Monday, August 13, 2018

This is it.

Sitting here. In this bus ride. Right now as I'm heading back to Hanoi. Listening to the mix I've done, so many things running through my head, maybe I've kept it in long enough. I'm letting it all out.

Hey P, don't know if you're reading this. But if you did, I'm really sorry. For months, and nights, I lay awake under the ceiling of my room, wondering what went wrong so fast. What went to hell in just a split second.

I tried reasoning with myself. Tried understanding it from your point of view, it always comes back to the same answer: it's better if I leave. I didn't know what to do. I tried saving us. I pleaded myself to make it work. But deep down inside I knew it wouldn't.

I cannot bring myself to keep explaining myself to you. To keep assuring you my love to you was real. It made me felt like you kept thinking I was just trying to fool you. That was never my intention. I fell for you hard. Meteor killing dinosaurs, hard.

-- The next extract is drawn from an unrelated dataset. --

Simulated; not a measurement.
{"material": "amorphous SiO₂/largely crystalline HfO₂ with an oxide layer of 50% Ce and 50% Ga", "family": "dipole layers between amorphous silica and largely crystalline hafnia", "design": {"dopant": "Ce", "codopant": "Ga", "share": 50}, "added_cations_1e14_per_cm2": {"Ce": 3.63, "Ga": 3.63}, "method": "Learned potentials made this structure. NEP89 quenched the two films, and PET-MAD relaxed them, and then, with every mass set to 25 u, melted the middle of the stack at 5000 K, held it at 3200 K for 4.5 ps, cooled it to 1400 K in 9 ps and then to 100 K, and relaxed it. r²SCAN at 500 eV (PAW, Γ point, dipole correction) then relaxed it for up to 12 steps, towards 0.12 eV/Å. Atoms tagged 0 stayed where the potentials put them, and those tagged 2 moved as one body. The undoped stacks' and crystalline oxides' values were calculated beforehand in the DFT code, with the same PAW files. A threshold shift is the vacuum step of a blank, which is the same stack with a layer of HfO₂, less this stack's.", "check_against_measurements": "This method missed its check: for six elements, differences between mean shifts were 0.32 V off, where 0.25 was allowed and predicting no change gives 0.44. That supports a large change's direction, and not its size. The other quantities are unchecked. No measured shift was compared for Ce. No measured shift was compared for Ga.", "limits": "There is no silicon channel, gate metal or fixed charge, and the layer was put at the interface by hand. The potentials have no explicit long-range electrostatics. PET-MAD's energies favour large dipoles more than r²SCAN's do, so it probably exaggerates differences between layers. The slab's free faces can set its gap. The melt's height is fixed by an assumed volume for each oxide, which the added thickness mostly repeats.", "note": "This is one small glass. Its step scatters from glass to glass by 0.6 to 1.2 V, depending on the layer, so only the mean of many is a prediction. A state's shares are as the DFT code divides it among the atoms, and another division would give other shares.", "zero_of_the_shifts": "The blank only adds HfO₂ to HfO₂, which should shift nothing, yet its vacuum step lies 0.26 ± 0.05 V from that of the stack with no layer, for an unknown cause. So the zero of these shifts is unsure by about that much, and those from the blank were mostly more negative than the measured ones. This layer's mean shift is negative from the blank and positive from the stack with no layer, so the calculation doesn't show which way it moves a threshold.", "threshold_shift_of_all_cells_V": {"mean": -0.253, "standard_error": 0.059, "cells": 126, "mean_from_the_stack_with_no_layer": 0.024}, "r2SCAN": {"vacuum_step_hafnia_less_silica_eV": -1.008, "slab_gap_eV": 0.954, "highest_filled_state_shares": {"Si": 0.0, "O": 0.95, "Hf": 0.05, "Ga": 0.0, "Ce": 0.0}, "lowest_empty_state_shares": {"Si": 0.0, "O": 0.04, "Hf": 0.0, "Ga": 0.0, "Ce": 0.96}, "threshold_shift_V": -0.77, "largest_force_left_eV_per_angstrom": 0.108, "dopants": {"Ce": {"effective_coordination_number": 5.19, "oxygen_bond_angstrom": 2.246, "share_of_its_oxygens_on_Si": 0.5, "share_of_its_oxygens_on_Hf": 0.64}, "Ga": {"effective_coordination_number": 4.04, "oxygen_bond_angstrom": 1.845, "share_of_its_oxygens_on_Si": 0.53, "share_of_its_oxygens_on_Hf": 0.47}}, "Si_O_Si_bridges": 38, "oxygens_on_one_Si": 20, "O_O_bonds": 0}, "structure_from_the_learned_potentials": {"cell_angstrom": [10.5, 10.5, 29.0], "elements": "Si O O Si O O O O O O O O O O Si O O O O Si O Si O Si O O O Si O O Si O Si Si O O O O O Si O O Si Si Si Si Si O O O O O O Si Si O O O Si Si Si Si O O O O O O Si Si O O O O O Hf O O Hf Hf O O O Hf Hf O Hf O Hf O O Hf O O O O O O O O O O Hf Hf O Hf O Hf Hf Hf O O Hf O O O O O O O O Hf O O O O O O Hf O O Hf O Hf Hf O Hf O Hf Hf Hf O O O O O Ga O O O O Ce O Ga O O O Ga O Ga Ce O O Ce Ce O", "tags": "0110000011001011011111110101001001100110111010111110011011000011000001101222211212122212221112222212212111211111211122111211212112221111222121221111111111111111111111", "positions_angstrom": [[5.218, 5.362, 7.982], [9.141, 5.357, 12.157], [8.762, 6.688, 9.615], [4.324, 3.213, 6.094], [1.137, 1.319, 5.909], [6.629, 0.207, 6.112], [0.399, 10.289, 8.064], [4.559, 6.758, 7.424], [3.204, 3.167, 10.236], [8.793, 2.427, 15.847], [2.836, 3.386, 5.452], [2.194, 7.564, 6.639], [0.695, 8.632, 10.213], [7.838, 1.337, 8.229], [2.147, 2.349, 9.265], [8.135, 4.132, 9.67], [4.456, 1.588, 6.222], [8.739, 9.317, 9.031], [6.693, 6.226, 11.666], [0.23, 4.357, 18.484], [5.192, 5.62, 9.591], [3.901, 10.252, 9.18], [2.785, 0.886, 9.035], [4.066, 3.097, 11.608], [0.028, 6.51, 5.491], [7.132, 3.014, 13.651], [10.154, 7.907, 7.644], [0.416, 8.116, 11.766], [5.563, 3.87, 5.218], [4.366, 4.037, 7.516], [10.33, 1.648, 11.266], [4.326, 9.26, 6.271], [7.028, 4.199, 5.919], [9.26, 5.222, 9.152], [7.033, 6.879, 20.109], [3.38, 8.829, 8.636], [7.637, 2.713, 6.128], [4.378, 10.17, 10.714], [2.58, 9.661, 14.972], [1.472, 2.885, 6.188], [3.338, 2.79, 13.028], [6.947, 0.273, 10.434], [5.867, 10.356, 14.395], [0.607, 7.782, 6.321], [0.214, 5.134, 11.676], [0.201, 0.11, 6.442], [7.389, 2.23, 15.035], [5.337, 2.061, 11.378], [9.276, 4.866, 17.936], [1.372, 1.62, 15.004], [0.985, 4.085, 12.604], [1.792, 2.91, 7.78], [9.182, 0.542, 6.131], [5.152, 5.992, 11.201], [8.224, 0.279, 9.456], [9.522, 5.233, 7.541], [4.9, 4.48, 11.858], [0.844, 2.255, 10.183], [10.381, 8.952, 8.877], [7.81, 1.194, 6.627], [5.103, 0.162, 6.664], [3.623, 8.076, 7.21], [1.318, 8.882, 12.868], [9.464, 0.616, 10.437], [5.194, 0.178, 8.271], [0.514, 9.245, 5.607], [6.644, 5.122, 7.214], [0.252, 3.848, 5.715], [9.777, 5.136, 5.953], [5.65, 0.445, 11.338], [9.265, 2.659, 11.904], [8.309, 4.967, 5.232], [1.507, 5.385, 18.294], [5.423, 8.495, 21.958], [5.424, 5.776, 21.773], [1.927, 7.03, 23.355], [1.926, 5.777, 21.773], [3.356, 2.764, 16.491], [4.348, 8.783, 18.379], [5.421, 1.775, 23.347], [5.138, 3.18, 18.667], [3.672, 0.482, 23.711], [3.684, 4.561, 20.118], [7.172, 9.613, 22.244], [0.174, 4.368, 22.261], [1.921, 3.25, 21.965], [3.17, 0.768, 16.142], [7.17, 2.922, 23.781], [8.92, 1.775, 23.349], [8.923, 3.253, 21.968], [9.194, 10.286, 17.761], [6.249, 7.193, 16.211], [9.315, 2.178, 18.513], [7.172, 8.177, 23.777], [1.917, 0.526, 21.76], [8.927, 5.781, 21.78], [8.92, 0.528, 21.76], [1.925, 8.497, 21.957], [7.327, 9.752, 20.135], [0.171, 2.922, 23.782], [5.422, 0.524, 21.759], [7.306, 4.418, 20.03], [3.673, 4.365, 22.254], [1.953, 10.49, 19.416], [3.794, 5.172, 17.222], [10.277, 1.342, 16.785], [3.675, 8.178, 23.776], [9.57, 8.517, 16.667], [3.01, 3.669, 18.399], [2.338, 6.826, 17.078], [6.457, 5.671, 17.669], [4.421, 7.156, 19.391], [5.424, 7.029, 23.356], [4.108, 7.806, 16.596], [3.846, 9.939, 20.104], [4.427, 0.349, 17.794], [7.17, 0.48, 23.716], [3.676, 5.733, 23.728], [6.3, 2.977, 16.03], [0.122, 10.116, 20.094], [2.972, 1.861, 19.495], [3.674, 9.613, 22.24], [6.317, 8.627, 17.718], [4.169, 7.029, 11.917], [7.174, 5.734, 23.734], [2.306, 8.647, 18.349], [8.924, 8.5, 21.966], [6.963, 1.564, 19.282], [8.751, 5.886, 19.704], [5.424, 3.249, 21.962], [0.181, 5.734, 23.737], [1.92, 1.775, 23.348], [0.959, 3.088, 17.789], [5.414, 5.526, 19.576], [4.965, 1.303, 19.588], [0.722, 1.074, 12.541], [0.175, 9.615, 22.242], [0.168, 0.48, 23.717], [8.926, 7.032, 23.362], [8.8, 0.593, 19.622], [7.173, 4.367, 22.259], [5.376, 6.019, 14.77], [3.671, 2.923, 23.777], [0.178, 8.178, 23.776], [0.617, 7.419, 16.383], [5.651, 8.798, 14.781], [7.438, 8.311, 19.092], [10.176, 10.122, 15.439], [5.904, 10.337, 12.774], [7.216, 0.608, 14.921], [0.94, 6.579, 11.866], [7.513, 3.76, 11.678], [9.098, 7.631, 18.598], [1.529, 2.569, 13.4], [2.677, 6.201, 15.022], [0.124, 4.877, 10.046], [1.529, 0.551, 17.524], [0.977, 10.224, 14.122], [8.108, 7.607, 15.788], [8.346, 6.926, 11.363], [4.377, 4.268, 15.288], [9.326, 8.258, 12.069], [10.405, 4.517, 20.086], [3.572, 7.742, 13.981], [7.361, 3.331, 17.958], [4.684, 0.833, 14.881]]}, "structure_after_r2SCAN": {"cell_angstrom": [10.5, 10.5, 29.0], "elements": "Si O O Si O O O O O O O O O O Si O O O O Si O Si O Si O O O Si O O Si O Si Si O O O O O Si O O Si Si Si Si Si O O O O O O Si Si O O O Si Si Si Si O O O O O O Si Si O O O O O Hf O O Hf Hf O O O Hf Hf O Hf O Hf O O Hf O O O O O O O O O O Hf Hf O Hf O Hf Hf Hf O O Hf O O O O O O O O Hf O O O O O O Hf O O Hf O Hf Hf O Hf O Hf Hf Hf O O O O O Ga O O O O Ce O Ga O O O Ga O Ga Ce O O Ce Ce O", "tags": "0110000011001011011111110101001001100110111010111110011011000011000001101222211212122212221112222212212111211111211122111211212112221111222121221111111111111111111111", "positions_angstrom": [[5.218, 5.362, 7.982], [9.162, 5.407, 12.131], [8.749, 6.7, 9.611], [4.324, 3.213, 6.094], [1.137, 1.319, 5.909], [6.629, 0.207, 6.112], [0.399, 10.289, 8.064], [4.559, 6.758, 7.424], [3.2, 3.231, 10.175], [8.778, 2.566, 15.614], [2.836, 3.386, 5.452], [2.194, 7.564, 6.639], [0.734, 8.655, 10.182], [7.838, 1.337, 8.229], [2.154, 2.362, 9.247], [8.163, 4.127, 9.605], [4.456, 1.588, 6.222], [8.758, 9.314, 9.055], [6.712, 6.26, 11.653], [0.167, 4.487, 18.196], [5.242, 5.614, 9.582], [3.895, 10.256, 9.174], [2.781, 0.892, 9.049], [4.094, 3.139, 11.519], [0.028, 6.51, 5.491], [7.06, 2.922, 13.44], [10.154, 7.907, 7.644], [0.442, 8.14, 11.717], [5.563, 3.87, 5.218], [4.366, 4.037, 7.516], [10.323, 1.708, 11.22], [4.326, 9.26, 6.271], [7.028, 4.199, 5.919], [9.272, 5.251, 9.135], [6.985, 7.029, 19.752], [3.38, 8.829, 8.636], [7.637, 2.713, 6.128], [4.365, 10.192, 10.719], [2.587, 9.805, 14.811], [1.472, 2.885, 6.188], [3.357, 2.784, 12.909], [6.914, 0.213, 10.336], [5.868, 10.462, 14.279], [0.607, 7.782, 6.321], [0.225, 5.184, 11.638], [0.201, 0.11, 6.442], [7.362, 2.28, 14.878], [5.356, 2.118, 11.213], [9.226, 5.02, 17.647], [1.356, 1.748, 14.891], [1.04, 4.179, 12.57], [1.792, 2.91, 7.78], [9.182, 0.542, 6.131], [5.178, 6.028, 11.174], [8.227, 0.278, 9.436], [9.522, 5.233, 7.541], [4.901, 4.524, 11.834], [0.829, 2.299, 10.13], [10.381, 8.952, 8.877], [7.81, 1.194, 6.627], [5.103, 0.162, 6.664], [3.623, 8.076, 7.21], [1.379, 8.92, 12.774], [9.412, 0.676, 10.45], [5.194, 0.178, 8.271], [0.514, 9.245, 5.607], [6.644, 5.122, 7.214], [0.252, 3.848, 5.715], [9.777, 5.136, 5.953], [5.66, 0.502, 11.248], [9.337, 2.759, 11.906], [8.309, 4.967, 5.232], [1.441, 5.523, 18.039], [5.37, 8.652, 21.657], [5.372, 5.933, 21.473], [1.874, 7.188, 23.055], [1.873, 5.934, 21.473], [3.342, 2.93, 16.272], [4.356, 8.929, 18.104], [5.368, 1.932, 23.046], [5.1, 3.335, 18.416], [3.619, 0.639, 23.411], [3.632, 4.711, 19.846], [7.12, 9.77, 21.943], [0.121, 4.525, 21.96], [1.868, 3.407, 21.664], [3.156, 0.929, 15.955], [7.117, 3.08, 23.48], [8.867, 1.932, 23.049], [8.87, 3.411, 21.668], [9.161, 10.42, 17.491], [6.274, 7.329, 15.934], [9.311, 2.324, 18.273], [7.119, 8.334, 23.477], [1.864, 0.684, 21.46], [8.874, 5.938, 21.479], [8.867, 0.685, 21.46], [1.872, 8.654, 21.656], [7.25, 9.916, 19.822], [0.118, 3.079, 23.482], [5.369, 0.681, 21.459], [7.259, 4.593, 19.733], [3.62, 4.522, 21.953], [1.919, 10.61, 19.183], [3.784, 5.332, 17.08], [10.273, 1.479, 16.547], [3.622, 8.336, 23.476], [9.568, 8.649, 16.388], [2.943, 3.791, 18.184], [2.302, 6.988, 16.912], [6.41, 5.761, 17.321], [4.348, 7.297, 19.107], [5.371, 7.186, 23.056], [4.08, 7.92, 16.341], [3.83, 10.072, 19.819], [4.442, 0.495, 17.546], [7.117, 0.638, 23.416], [3.624, 5.891, 23.428], [6.275, 3.097, 15.815], [0.073, 10.24, 19.807], [2.95, 1.992, 19.236], [3.621, 9.771, 21.939], [6.309, 8.758, 17.417], [4.179, 7.092, 11.815], [7.121, 5.891, 23.433], [2.294, 8.79, 18.082], [8.871, 8.657, 21.665], [6.945, 1.749, 19.052], [8.723, 6.049, 19.425], [5.371, 3.406, 21.661], [0.128, 5.892, 23.436], [1.867, 1.932, 23.048], [0.918, 3.235, 17.493], [5.349, 5.672, 19.258], [4.951, 1.457, 19.346], [0.774, 1.114, 12.441], [0.122, 9.772, 21.941], [0.116, 0.638, 23.416], [8.873, 7.189, 23.061], [8.769, 0.738, 19.34], [7.12, 4.525, 21.958], [5.369, 6.151, 14.507], [3.618, 3.08, 23.477], [0.125, 8.335, 23.475], [0.642, 7.589, 16.089], [5.614, 8.898, 14.584], [7.446, 8.48, 18.789], [10.152, 10.258, 15.192], [6.031, 10.482, 12.683], [7.197, 0.654, 14.917], [0.971, 6.617, 11.817], [7.537, 3.812, 11.586], [9.103, 7.784, 18.318], [1.555, 2.643, 13.294], [2.698, 6.273, 14.849], [0.138, 4.917, 10.017], [1.505, 0.683, 17.314], [0.993, 10.32, 13.946], [8.126, 7.72, 15.495], [8.366, 6.972, 11.358], [4.397, 4.451, 15.175], [9.365, 8.303, 12.046], [10.35, 4.644, 19.793], [3.511, 7.868, 13.832], [7.342, 3.482, 17.729], [4.673, 0.944, 14.696]]}, "run_times": ["melt and quench of 2 cells with the learned potential PET-MAD, 64 runs (166 atoms): 2,570 to 5,156 s each on 4 vCPUs (AMD EPYC, Intel Xeon).", "r²SCAN relaxation, 128 runs (166 atoms): 388 to 4,850 s each on 16 vCPUs (AMD EPYC, Intel Xeon).", "HSE06 single point, 4 runs (166 atoms): 879 to 1,239 s each on 16 vCPUs (AMD EPYC, Intel Xeon)."]}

But yet, like the raging inferno, the love went away like ashes. Was it a mistake going into the relationship so fast? Were we rushing into things? I didn't think so, I thought it was going just fine.

I wanted to do so many things with you. So many things for you. I was even able to see a path for the both of us with you. My love for you wasn't a rebound. I didn't even fell for someone else. It was who you want me to be which I couldn't do.

I should have been honest with you. Asking me to change something I'm so used to doing with the justification of cause "I don't like it', killed it. There was no reasoning, no exchange. I changed so much for a person I couldn't even recognize myself. I wasn't prepared to do it again.

My heart kicked into overdrive, when it felt like being hurt again, it pulled me out. I ran. I didn't look back. I really do love you. I'll always do. But when it comes down to it, I've learn to save myself. Always.